Well, I feel like I foresee another wave of shit coming in my life. Sucks so bad. I hate everyday so much it makes me wanna drown.
I thought life was getting a little better.
I thought I was getting back on track.
I thought I had gotten things in control.
Happiness sure don't last.
I hate every minute of school so much.
I hate having to put on a mask every single day.
I just want to be myself.
I actually just want to stay away from them.
Them, the people whom I thought were the ones I could lean on for a very long time.
Them, the people whom I thought would never hurt me this way.
It hurts so bad. I mean, well, maybe it's karma, I don't know. It sucks having to see them create another group without me because it just means that I'm "out". It sucks because we are drifting away and yet nothing is being done.
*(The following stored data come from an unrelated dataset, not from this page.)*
DFT results

DFT-HSE06 gives MgIn5Nb6O24 in P-1 a calculated E_gap of 2.09 eV.

r²SCAN+rVV10 predicts that Sr4SiTeSe in Pnma has a ΔH_f of -1.36 eV atom⁻¹.

DFT-r2SCAN predicts that 6H-perovskite Ba3CaIr2O9 in P63/mmc has a maximum local moment m_max of 0.34 μB, a saturation magnetisation μ_0M_s of 0.00 T, an abs(P(E_F)) of 0.00 % and an energy of the lowest non-ferromagnetic order relative to the ferromagnetic state of -12 meV per magnetic atom.

DFT-r2SCAN predicts that Zr7O2N6 in P63/mmc has a mass per unit volume of 6.82 g/cm3, an energy relative to the most stable decomposition products of 63 meV/atom, a cohesion energy of 7.20 eV atom⁻¹ and a density of states at the Fermi level of 0.06 per eV per atom.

First-principles data

Q: What does MACE-MPA-0 (machine-learned potential) give for a (10-10) slab of CoAl<sub>5</sub> (space group P-3m1, #164) (thickness t = 7.3 Å)?
A: The surface energy is 1.07 J/m2.

Q: What does BEEF-vdW give for Pb at the Nb position (Pb<sub>Nb</sub>) in B-diniobium pentoxide (1 in every 8 substituted)?
A: The net spin moment of the cell is 0.999 μB and the largest spin moment on one atom is 0.464 μB.

Task: estimate the DFT-r2SCAN result for a neutral Ti vacancy (V<sub>Ti</sub>) (next to 12 Fe and 4 Ti) in Ti<sub>3</sub>Fe<sub>8</sub>Pt (space group P3m1, #156) (36-atom host supercell, chemical potentials taken from the elemental phases) (remark: doubtful).
Answer: formation energy 3.86 eV

Q: What does DFT-PBEsol give for a (100) slab of PdAg<sub>2</sub>F<sub>5</sub> (space group C2/c, #15) (thickness t = 10.0 Å)?
A: The theoretical band gap is 0.00 eV.

Q: What does DFT-HSE06 give for the (100) surface of BiPO4 (space group Cmcm) (10.5 Å film)?
A: The ionization energy is 8.26 eV.

Task: estimate the DFT-PBEsol result for Zr<sub>2</sub>NbAg (space group P4/mmm, #123).
Answer: lowest optical phonon at the zone centre (negative if imaginary) 117.5 cm⁻¹

Q: What does EAM (force field) give for FeCuPt<sub>3</sub>Pd<sub>4</sub> (space group Fmm2, #42)?
A: The shear modulus (Hill average) is 65.11 GPa, the Young's modulus (Hill average) is 178.7 GPa, the highest zone-centre vibration of the computed cell is 213.1 cm⁻¹, the energy of mixing from FePt4Pd4 and FeCu4Pd4 in the I4/mmm structure is -20.24 meV/atom, the Poisson's ratio (Hill average) is 0.372 and the longitudinal speed of sound in a polycrystal is 4.625 km/s.

Task: estimate the DFT-PBEsol result for a (11-20) slab of Ni<sub>3</sub>Si<sub>4</sub> (space group R-3m, #166) (thickness t = 5.4 Å).
Answer: surface energy 1.82 J/m2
Simulation summary

| Crystal | Symmetry | Theory | Result |
|---|---|---|---|
| BeHgS2 | Cm, No. 8 | DFT-r2SCAN | directional harmonic mean hole mass ⟨1/mh*⟩⁻¹ 0.439 m_0 |
| CuLaSi2 | R-3m, No. 166 | PET-OMAD-S (machine-learned potential) | lowest zone-centre optic mode frequency (negative when imaginary) 75.31 cm⁻¹ |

Simulation summary

Ba4Ti3O10 (No. 64) by r²SCAN+rVV10 => density 5.65 g/cm³, energy above competing phases 21 meV/atom, cohesive energy 6.48 eV/atom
DFT results

trigonal CdHgSSe (#156) by WC -> bulk modulus B_0 59 GPa
zinc-blende ZnS, ε_[111] = -0.8%, uniaxial by PW91 -> average volume per atom 20.1 Å³/atom [experiment: unstrained ZnS (F-43m): volume = 19.78 Å³/atom (diffraction)]
trigonal Ga2AlN3 (#156) by PBEsol -> harmonic mean of the directional hole effective masses 0.457 m0, isotropic shear modulus μ (Hill approximation) 109.2 GPa, Hill Young's modulus E_H 275.7 GPa, single-crystal elastic constant C11 374.3 GPa, single-crystal elastic constant C12 119.6 GPa
TiSiC2 (P-4m2) by PBEsol -> formation energy -0.04 eV atom⁻¹
orthorhombic TaW2 (#69) by PBEsol -> density of states within about 0.2 eV of the Fermi energy 0.444 states/eV per atom, Fermi-surface average of v_F 7.830 10⁵ m/s, isotropic shear modulus μ (Hill approximation) 118.5 GPa, Hill Young's modulus E_H 312.0 GPa, Poisson's ratio ν_H in the Hill approximation 0.317, polycrystalline longitudinal sound velocity 4.863 km/s
B2 MgAg (Pm-3m), +4.5% biaxial strain in the (001) plane, other dimensions held by r2SCAN -> lowest zone-centre optic mode frequency (negative when imaginary) 169.3 cm-1, phonon contribution to the basal-plane electrical resistivity at room temperature 5.209 μΩ·cm, c-axis resistivity due to electron-phonon scattering at room temperature 5.230 μΩ·cm, dimensionless electron–phonon coupling λ_el-ph 0.319, electronic mean free path at room temperature 19.35 nm [experiment: unstrained MgAg (Pm-3m): resistivity = 4.873 μΩ cm]
hcp Mg (P63/mmc) by PBEsol -> θ_D^el 394.3 K [experiment: Debye temperature = 400 K (compiled low-temperature limit)]
rock-salt NaF (#225), at 1.5 GPa by revPBE (remark: doubtful) -> harmonic mean of the directional hole effective masses 2.693 m0
rock-salt BaTe, under biaxial strain of +2% in the (001) plane, other dimensions fixed by PBEsol -> mean NN distance 3.474 Å, shortest Ba nearest-neighbour distance 3.474 Å, maximum first-shell bond length around barium 3.543 Å
cubic HfPtSi (#216), -1.2% (001) biaxial strain by PBEsol on HSE06 bands + SOC -> isotropic average of the electron mobility at room temperature 56.84 cm² V⁻¹ s⁻¹, mean mobility of electrons parallel to the strained plane at room temperature 53.88 cm² V⁻¹ s⁻¹, out-of-plane electron mobility at room temperature under in-plane strain 62.77 cm² V⁻¹ s⁻¹, Tr(μ_h)/3 at room temperature 163.7 cm² V⁻¹ s⁻¹, μ_p (∥ strained plane, avg., 300 K) 172.9 cm² V⁻¹ s⁻¹, component of the hole mobility tensor normal to the strained plane at room temperature 145.2 cm² V⁻¹ s⁻¹
tetragonal GaAl2P3 (#119), ε_[001] = +0.8%, uniaxial by GFN1-xTB (tight binding) -> strain energy per atom 0.295 meV per atom, σ (uniaxial, tension positive) 0.547 GPa
cubic LaIn3 (#221) by PBE -> lowest zone-centre optic mode frequency (negative when imaginary) 71.56 cm-1
rhombohedral AlBP2 (#160) by PET-OMAD-S (machine-learned potential) -> isotropic shear modulus μ (Hill approximation) 63.34 GPa, Hill Young's modulus E_H 158.0 GPa, single-crystal elastic constant C11 174.3 GPa, single-crystal elastic constant C12 57.40 GPa, single-crystal elastic constant C13 54.85 GPa, single-crystal elastic constant C33 271.4 GPa
hexagonal Ti2InB (#194) by r2SCAN -> formation energy -0.46 eV atom⁻¹
tetragonal Na2HgO2 (#139), -1.5% (001) biaxial strain by PBE+D3(BJ) -> average volume per atom 15.0 Å³/atom [experiment: unstrained Na2HgO2 (I4/mmm): volume = 15.49 Å³/atom (diffraction)]
cubic Zn3CdSe4 (#215) by Stillinger-Weber (force field) -> mixing energy relative to ZnSe and CdSe in the F-43m structure 9.016 meV per atom
cubic LaH2 by r2SCAN -> room-temperature resistivity 21.7 μΩ·cm [experiment: resistivity = 30 μΩ cm (295 K)]
α-MoB2, at 5 GPa by PET-OMAD-S (machine-learned potential) -> average volume per atom 8.5 Å³/atom [experiment: MoB2 (P6/mmm) at ambient pressure: volume = 8.14 Å³/atom (diffraction)]
hcp Re (P63/mmc), +2.4% biaxial strain in the (0001) plane, other dimensions held by PBEsol -> mean NN distance 2.753 Å, shortest Re nearest-neighbour distance 2.753 Å, maximum first-shell bond length around rhenium 2.817 Å
Heusler ScAg2In by PET-OMAD-S (machine-learned potential) -> formation energy -0.36 eV atom⁻¹
TiAl2B6 (R-3m) by PET-OMAD-S (machine-learned potential) -> S-wave velocity of the polycrystalline material 6.577 km/s, θ_D^el 1063 K
B3 BeTe, at 6 GPa by GW (G₀W₀@LDA) -> theoretical lowest direct bandgap 4.577 eV [experiment: BeTe (zinc blende, F-43m) at ambient pressure: smallest direct gap = 4.1 eV (300 K, optical reflection)]
periclase (MgO), +2% (111) biaxial strain by GW (G₀W₀@PBE) -> theoretical lowest direct bandgap 6.638 eV [experiment: unstrained MgO (Fm-3m): band gap = 7.83 eV]
cubic BN (#216) by PBE -> harmonic mean of the directional hole effective masses 0.502 m0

I would do something. I would. But I don't because I guess I'm probably so sick of it. I'm so sick of feeling that I'm not good enough. I'm so sick of feeling that I'm a burden. I'm so sick of feeling left out. I'm so sick of everything that they are doing to me. I just want to run away.
It hurts so bad because I thought he understood me. I thought he would never do this to me. I hate how everything is making me overthink so much.
Do I come off as a person who doesn't mind about this kind of emotional things?
I just wanna runaway and never come back. I want to cry. I'm not okay at all.